Path & Fruit : ‘in my end is my beginning’ *

In the abhidhamma and commentaries ‘Path & Fruit’ (magga-phala) are mind-moments that are micro-seconds apart, and are only to be found in this close union.  They are the markers of the Aryan Path, and associated with the four stages of true insight.  But we do not, whatever their significance, see them referred to as being moments apart in the Nikayas.  Clearly, though, the Buddha frequently refers to the four great stages of the path, and to the abandonment or eradication of particular fetters at each of the stages of the Path.  This gives at first sight credence to this abhidhamma notion that the stages of insight are achieved in a binary fashion – either you have become such-and-such over a very short time-period, or not. Though this way of looking at the issue is comfortable and convenient to the ordinary mind, I would suggest that a more subtle notion of what is going on on the insight path is a more accurate description and has more use.

 

A binary notion of attainment assumes a unitary entity that can function in a thoroughly or substantially coherent way.  This is far from what it is like to be a human being.  It also fails to explain why there would be a number of stages on the Path.  A plurality of stages suggests a learning process of some sort, a journey.  Arriving at peak A, we are able to see where peak B is relatively speaking, and can ascertain the direction of travel.  But there again, if one has arrived at the irreversible first stage of Insight, is it nibbāna that one has seen, or something less?  If the latter, then how is it irreversible?  This is a taste of the uncertainties that this topic can give rise to.

 

I was stimulated to return to this topic here by considering why it is that the Buddha spent at least two periods of seven days (surely a mythic number…) tasting the bliss of deliverance after his Enlightenment.  Knowing that nibbāna is not about anything we would ordinarily call pleasure or bliss suggested to me that these seven-day periods indicated a useful or necessary process that required some time, and were about something rather less obvious than rejoicing in victory over Mara.  At the same time, this process would not be to call in question the central liberating insight of the Buddha’s Enlightenment, as a particular moment in which he had an irreversible appreciation of nibbāna.  So what might actually be happening in these subsequent periods, then?

 

I am coming to the fairly firm conviction that Path & Fruit are indeed not interlocked mind-moments, but refer to and represent the process of transformation on the Insight path far more generally.  The path-moment is the establishment in a particular experience, and indeed probably momentary, of an appreciation of nibbāna.  The Fruit of that is found much later on, in the completion of the process of re-alignment and assimilation of that path-moment in the messy personality (nama-rupa), which isn’t of the nature to call into question the path-moment, but still requires time and process to align to it.  The personality in this respect only is rather like a passive-aggressive that refuses to answer ‘yes’ to what it knows to be true, when push comes to shove.  But the clarity of real insight means there is, when the question is asked, in the end no other answer in town.  Indeed, that genuine lack of any other answer is a marker for it having been a path-moment.  So there can be dismay, and resistance, and a not knowing how to live this new way of being hereafter, and then a gradual accommodation.
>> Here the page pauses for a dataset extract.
Calculated properties

According to HSE, Sc3SbBi2 (P-3m1) has an average DOS within approximately ±0.2 eV of the Fermi level of 0.118 states/eV per atom, a modulus of rigidity (Hill average) of 37.42 GPa, a Young's modulus (Voigt–Reuss–Hill average) of 94.62 GPa, an elastic modulus C11 of 114.5 GPa, an elastic modulus C12 of 37.92 GPa and an elastic modulus C13 of 48.82 GPa. According to r²SCAN, CuPd5As (P4/mmm, tetragonal) has an average DOS within approximately ±0.2 eV of the Fermi level of 0.462 states/eV per atom. According to SCAN, In2GaTe3 (P-3m1) (-2% biaxial strain in the (0001) plane) has an average DOS within approximately ±0.2 eV of the Fermi level of 0.369 states/eV per atom. At the HSE level, LaScP2 (P4/mmm) shows an average DOS within approximately ±0.2 eV of the Fermi level of 0.051 states/eV per atom, a modulus of rigidity (Hill average) of 55.43 GPa, a Young's modulus (Voigt–Reuss–Hill average) of 136.2 GPa, an elastic modulus C11 of 153.8 GPa, an elastic modulus C12 of 67.53 GPa and an elastic modulus C13 of 29.64 GPa. At the DFT-LDA level, Pb5Si2C (Cmm2) shows an average DOS within approximately ±0.2 eV of the Fermi level of 0.476 states/eV per atom. At the r²SCAN level, BaSrCa2Li (P4/mmm, tetragonal) (lattice parameters set to BaSrCa2Cu values) shows an average DOS within approximately ±0.2 eV of the Fermi level of 1.237 states/eV per atom, an unscreened plasma energy averaged over polarisation directions of 2.282 eV, a Drude plasma frequency for light polarized in the basal plane of 2.222 eV, a Drude ħω_p (c-axis component) of 2.400 eV, a direction-averaged ρλ of 24.23 10⁻¹⁶ Ω m² and a ρλ perpendicular to the c-axis of 26.33 10⁻¹⁶ Ω m². According to DFT-LDA, rock-salt indium monophosphide has an average DOS within approximately ±0.2 eV of the Fermi level of 0.515 states/eV per atom and a Fermi-surface average of v_F of 7.821 10⁵ m/s. At the r²SCAN+rVV10 level, CoNiB2 (Amm2) shows an average DOS within approximately ±0.2 eV of the Fermi level of 0.480 states/eV per atom, a Fermi-surface average of v_F of 3.528 10⁵ m/s, an unscreened plasma energy averaged over polarisation directions of 5.024 eV and a direction-averaged ρλ of 7.982 10⁻¹⁶ Ω m². At the optB86b-vdW level, IrNi2MgB (P4/mmm) shows an average DOS within approximately ±0.2 eV of the Fermi level of 0.211 states/eV per atom. At the GGA-PBEsol level, Nb5Cr (Cmmm) (at 20 GPa) shows an average DOS within approximately ±0.2 eV of the Fermi level of 1.142 states/eV per atom. At the HSEsol level, Pd5GeP (P4/mmm, tetragonal) shows an average DOS within approximately ±0.2 eV of the Fermi level of 0.368 states/eV per atom. According to DFT-LDA, Zr2CoNi (P21/m, monoclinic) (external pressure of 4 GPa) has an average DOS within approximately ±0.2 eV of the Fermi level of 0.812 states/eV per atom. At the GGA-PBEsol level, CdZnOS (P4/nmm, tetragonal) shows an average DOS within approximately ±0.2 eV of the Fermi level of 0.218 states/eV per atom. According to SCAN, TiCr2 (Fd-3m, cubic) (-0.5% [111] uniaxial strain) has an average DOS within approximately ±0.2 eV of the Fermi level of 0.500 states/eV per atom. At the HSE03 level, IrPd7 (Fm-3m, cubic) (remark: doubtful) shows an average DOS within approximately ±0.2 eV of the Fermi level of 1.342 states/eV per atom. According to HSE, In3Al2N3P2 (R3m, rhombohedral) has an average DOS within approximately ±0.2 eV of the Fermi level of 0.052 states/eV per atom. At the HISS level, Nb2CrMn (Fm-3m, cubic) (-1% [001] uniaxial strain) shows an average DOS within approximately ±0.2 eV of the Fermi level of 0.484 states/eV per atom, a Fermi-surface average of v_F of 6.043 10⁵ m/s, a strain-induced change in total energy of 1.989 meV per atom and a uniaxial tensile stress (negative in compression) of -4.313 GPa. According to HISS, VAu (P4/nmm, tetragonal) (lattice parameters set to TiAu values) has an average DOS within approximately ±0.2 eV of the Fermi level of 0.388 states/eV per atom, a near-E_F spin polarization of -4.02 % and a largest single-site spin moment (m_max) of 2.546 μB. At the r²SCAN+rVV10 level, CoFe8 (I4/mmm) shows an average DOS within approximately ±0.2 eV of the Fermi level of 1.542 states/eV per atom. According to r²SCAN+SOC, TaZrMo2P4 (Pmm2, orthorhombic) (lattice parameters set to TaNbMo2P4 values) has an average DOS within approximately ±0.2 eV of the Fermi level of 0.321 states/eV per atom. At the optB88-vdW level, ScPt2Ag (P4/mmm, tetragonal) (remark: doubtful) shows an average DOS within approximately ±0.2 eV of the Fermi level of 0.318 states/eV per atom and a Fermi-surface average of v_F of 4.104 10⁵ m/s. According to LDA (VWN), Si7C (Pm, monoclinic) (lattice parameters set to Ge7C values) has an average DOS within approximately ±0.2 eV of the Fermi level of 0.066 states/eV per atom. According to GGA-PBEsol, BaZnGa (P4/nmm) (remark: doubtful: the average over energy may be far from the value at the Fermi level itself, and can even change the other way) has an average DOS within approximately ±0.2 eV of the Fermi level of 0.597 states/eV per atom. According to HISS, Ca2Au (I4/mmm, tetragonal) (lattice parameters set to Ca2Rh values) (remark: doubtful) has an average DOS within approximately ±0.2 eV of the Fermi level of 0.591 states/eV per atom.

A spiritual maturation process, which results in less dukkha, and so is acceptable even to the discomfited personality.  Because of the contingent nature of what it is to be human, and the inter-dependent layers of our delusion, we go through a number of fairly predictable stages before we are completely free.

 

Early on the insight path, the identification with personality is still substantial.  One largely tries to assimilate what has been seen with substantial aspects of the personality which are still taken for granted or ignored, and are themselves deluded.   This is amplified by the fact that the consequences of insight are also felt in the personality (where else?), and seen in terms of it; and thus we can begin to mistake the secondary consequences for the primary insight, because they are more obvious at first.  A liberating insight may give rise to bliss, and we identify the bliss as the insight, and start striving for the bliss… that sort of thing.  This is quite a problem early on, and I guess is what gives rise to the seven lifetimes issue.  Late on the path, substantial disidentification is normalised or baseline, and it is the subtlety of what is left that is problematic.  All through though, is the same interplay between the conditioned personality and the appreciation of unconditioned nibbāna.  This process, it seems to me, would continue after Enlightenment, at least in terms of an increasingly profound assimilation of an insight that is now in its way complete, and constantly available.

 

This model that I am proposing has some explanatory usefulness.  The process of deepening and establishing an insight within the functioning of the personality is focused on the path-moment, and that moment can be repeated in deep practice.  For example, one might be exploring the experience that ‘Yes! There is in all of this no aspect which counts as an enduring or unchanging me’, by a process of meditative exploration and constant review.  At a certain point the work is done – one no longer has sufficient interest to pursue the question, and anyways has looked everywhere available.  There is no more than the background level of bliss or freedom to be found in exploring the issue any more, and it is now part of the landscape.  The fruit has been eaten.  Time to move on…

 

If even Enlightened ones undergo processes of assimilation, you might ask ‘What is special about Enlightenment?’  What is final or complete about it?   It seems to me that its distinctive characteristic follows from what I said about early and late stages.  For a long time, we tend to review and explore experience on the deluded basis of what is as yet unexamined.  To some extent we are still identified with personality, and are using the increasing pacification of personality as a springboard for Insight.  That is, profound states of consciousness, redolent of peace, of stillness, of minimal pure functioning.  However, even the profoundest pacification is not release, but just a deeper layer or manifestation of the pacification that has gone before.  To know how this is is so, and to release even that which is pacified, is the fundamental Enlightenment insight.  This insight would depend on assimilating the meditative ‘non-experience’ of cessation or nirōdha, which can be part of one’s meditative practice and experience for quite some time before one appreciates this implication, and releases the personality completely.

 

If Enlightenment is the path-moment of such a release, this complete collapse of duality leaves no basis for doubt, for it is like coming out of the other side of a forest.  There are no trees left to obstruct the view of nibbāna.  But, the personality in its prehistoric way still has some adaptation to do.  From this point on, there is nothing that the personality can offer which calls into question what is seen and known.  Indeed, the personality cannot ‘know’ Enlightenment, and cannot really do anything but express it incidentally, as the personality is limited and partial by nature.  And thus we have a description of Enlightenment ‘with remainder’, as it is called.  It also works quite well with the descriptions of the transmutation of the Relative Alaya into the Absolute Alaya.  There might still be seeds there, but they are karmically ‘denatured’.

 

I appreciate this is only a sketch – but I hope it is food for thought.  It is a way of understanding a traditional idea, that of Path & Fruit, in a way that is reverential about the mysterious interplay of nama-rupa and nibbāna, and does justice to some primary aspects of the deepening experience of Insight.  This embracing of the conditioned in the crucible of the unconditioned seems to me to be the crux of any Buddhist metaphysics, the compassionate fruit of which is liberation in, not from, this saha-world.